Native Americans At DNC 2016: Delegates Say Hillary Clinton's Substance Must Match Diversity Seen In Philadelphia
PHILADELPHIA -- Native American tribal leader Edward D. Manuel, 69, stood in the hallways of the Democratic National Convention this week and marveled at the diversity. In conventions past, the descendants of native people were scarcely seen. But this year, seeing a delegate wearing a purple and black patterned tribal dress shirt over an Oxford, as Manuel did Wednesday, was no surprise.
“The last time I was in the DNC, in 2000, there were so few different people involved,” Manuel, chairman of the Tohono O’Odham tribe in southern Arizona and a Hillary Clinton delegate at the convention, said amid the rumble of the crowd in the Wells Fargo Center. “Now I see that it has grown.”

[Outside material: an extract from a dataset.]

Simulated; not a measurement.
{"formula": "BaRh2Zn", "space_group": "Pmmn", "property": "orbital make-up of the electronic states", "method": {"name": "r²SCAN, with Löwdin's projections of the states", "program": "our DFT code", "known_error": "In our tests on 61 crystals, our DFT code and VASP agreed within 0.05 eV on a centre and 1 point on a share nine times in ten, but another choice of orbitals often changes a share by 10 to 60% of itself, and typically moves a centre by 0.1 eV, or by 0.3 for an early metal's d and 0.7 for a metal's p."}, "notes": ["Our DFT code projects the states on free atoms' orbitals, made orthogonal by Löwdin's method, and our own script averages over energy, so counts and shares are approximate.", "A shell's centre is the mean energy of the middle 80% of its filled states, over all its element's atoms, and its marks are the means around their 10% and 90% points. Its count includes its share of the bonds, so a formally empty shell has one too.", "In our tests against measurement (in arXiv:1505.05245 and arXiv:2007.11150), r²SCAN put the d states of Zn and Cd 1.6 to 3.2 eV too high.", "Energies are from the Fermi level, and states are counted down to −12 eV, or −17 for Ba 5p and Zn 3d. A shell may have gaps between its marks, so its centre is a mean and needn't be a level. Weight in a distant band can pull a mark far out, and the centre too.", "Densities of states are of both spins, and are converged to about 5%, except beside narrow peaks and in dips. Those at the Fermi level are averaged over about 0.1 eV, so beside a steep edge they take in its tail.", "The rest of the states lies in shells that aren't named, such as most elements' outer s, or in no orbital, as between the atoms. Most metals' empty p shells aren't projected on, so their neighbours' counts and shares take in part of that weight.", "The empty d shell of Ba is projected on for the shares, and not for the counts.", "The d shell of Ba is wide enough to take in part of the neighbours' states, so its weight at the Fermi level can be too high.", "These states are calculated without spin–orbit coupling, which would split Ba 5p."], "caution": "The crystal's structure or ground state is in some doubt; see the notes after the results.", "structure": {"origin_choice": 2, "cell": {"a": 4.433, "b": 7.384, "c": 5.8}, "sites": [["Ba", "2a", 0.25, 0.25, 0.0953], ["Rh", "4e", 0.25, 0.0734, 0.5654], ["Zn", "2b", 0.25, 0.75, 0.4157]], "relaxed_in": "r²SCAN", "starting_structure": "a calculated one from the Alexandria database"}, "values": {"filled_shells": {"Ba 5p": {"electrons_per_atom": 6.0, "centre_eV": -13.61, "lower_mark_eV": -13.8, "upper_mark_eV": -13.5}, "Rh 4d": {"electrons_per_atom": 8.6, "centre_eV": -2.15, "lower_mark_eV": -4.0, "upper_mark_eV": -0.5}, "Zn 3d": {"electrons_per_atom": 10.0, "centre_eV": -7.06, "lower_mark_eV": -7.2, "upper_mark_eV": -6.7}}, "states_at_the_fermi_level_per_eV_per_atom": 0.83, "mean_states_per_eV_per_atom_in_ranges_from_the_fermi_level": {"−1.5 to 0 eV": 1.15, "−0.3 to 0 eV": 0.99, "0 to 0.3 eV": 0.5, "0 to 1.5 eV": 0.56}, "shares_at_the_fermi_level_percent": {"Rh 4d": 82, "Ba 5d": 5, "Zn 3d": 1, "the rest": 13}, "states_at_the_fermi_level_per_eV_per_atom_of_its_element": {"Ba 5d": 0.17, "Rh 4d": 1.36, "Zn 3d": 0.019}}, "ground_state": {"method": "r²SCAN", "program": "our DFT code", "energy_above_hull_meV_per_atom": 50, "magnetic_order": "ferromagnetic", "kind_of_order_is_decided_in_this_method": false}, "notes_on_the_results": {"notes": ["Within 1.5 eV of the Fermi level the density of states, per eV and atom and averaged over about 0.1 eV, is highest (1.69) at −1.20 eV. Within 1.5 eV of the Fermi level it is lowest (0.36) at +0.30 eV.", "The remaining notes are on the crystal's structure and ground state.", "The crystal lies 50 meV per atom above another structure of this formula, one from Alexandria in space group R-3m.", "The magnetic order is undecided, since the lowest states are too close to rank with confidence. DFT often gives a metal weak moments that the real one lacks, so this one's may not be real."]}, "run_times": {"this_property": ["Our DFT code, r²SCAN single point with density of states, 2 runs (8 atoms, 240 k-points, 1,620-point k-mesh for the density of states, spin-polarised): 93 s to 1.8 min each on 16 vCPUs (Intel Xeon).", "Of these, the runs added for the analysis of the shells (methods run: r²SCAN) used 25 vCPU-minutes.", "Of these, the runs added for the analysis of the Fermi level (methods run: r²SCAN) used 29 vCPU-minutes.", "A calculation may also rest on runs that weren't added for it."]}}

Native Americans have seen much more representation this year at the DNC: they were chosen to call out state votes in the nomination process and participated in talks with the White House and Democratic Party Monday on the opening day of the convention. The value of that increased visibility -- and the efforts made in the past eight years under President Barack Obama to establish better coordination between federal agencies and tribes -- is not lost on Native American delegates at the DNC. But they also cautioned that tribal nations face real problems, and optics at the convention can’t be a substitute for policy.